Earlier this week I delivered my talk to 400 sixth form students at Queen Elizabeth School in Wimborne, as part of my involvement in the Young Chamber initiative through the Dorset Chamber of Commerce and Industry. Their aim is to bridge the gap between businesses and schools and provide students with the skills and knowledge that will be useful when they enter the world of work. I think it went well… but only the students themselves can testify to the relevance and the quality.
Thank you for all those who responded to my blog last week. You supplied some really useful insights, much of which I used to help shape the content of my presentation. It set me up nicely.

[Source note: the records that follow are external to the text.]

a-Hf0.76P0.24Ox
functional: ML-r2SCAN+rVV10
remark: a learned potential made the glass
density: 7.40 g/cm^3

a-La0.66Na0.26B0.08Ox
functional: ML-r2SCAN+rVV10
remark: a learned potential made the glass
density: 5.47 g/cm^3

a-Hf0.42B0.27La0.18Ba0.13Ox
functional: ML-r2SCAN+rVV10
remark: a learned potential made the glass
density: 6.58 g/cm^3

a-Hf0.58Ti0.33Nb0.09Ox
functional: ML-r2SCAN+rVV10
remark: a learned potential made the glass
density: 7.31 g/cm^3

I was looking forward to the talk but a dose of reality hit me early on when I asked if anyone in the audience was really excited about the prospect of a talk from some bald bloke about money, it’s perspective and the importance of managing finances. Sure, a slightly loaded question and I was delighted when one student put their hand up.
I then asked who was mildly interested at the prospect of such a talk. Yet again, one hand up went up. That left the other 398… tough gig coming up I thought!
In truth, I reckon many were too shy to show their interest and perhaps it’s just not cool to admit that understanding more about finances when you are aged 17 or 18 stimulates you. It again made me think how this subject matter should be introduced at a much earlier age and be examinable as a compulsory subject at GCSE level.
The good news is that they did engage and they provided useful feedback stating that they found the difference between good and bad debt interesting. The magic of compound interest clearly engaged others, as did the importance of setting goals and always having a structured plan that they should evaluate on a frequent basis.
I stated that approximately 4 out of 5 businesses fail and ran through the reasons why. Interestingly enough, there are similarities between the failures in business and the trouble people get into with their own money:
- Failure to plan
- Not looking after cash-flow
- Not evaluating frequently and changing spending patterns according to circumstances.
I then introduced the 7IM and their app, which showed the students how to plan and model scenarios through an interactive platform available via Blue Sky. They were encouraged to engage via a video link from Justin Urquhart Stewart, filmed specifically for the event.
Finally, I finished off by encouraging them to dream. Not to be constrained by others’ opinions, not to be affected by negative news-flow and not to be afraid to take risks.
I urged them not to let fears stand in the way of their potential. Arguably, the best investment they could ever make is in themselves.
Same advice goes for us adults. Live the life you want. Explore the possibilities and you may be pleasantly surprised at what may be on offer.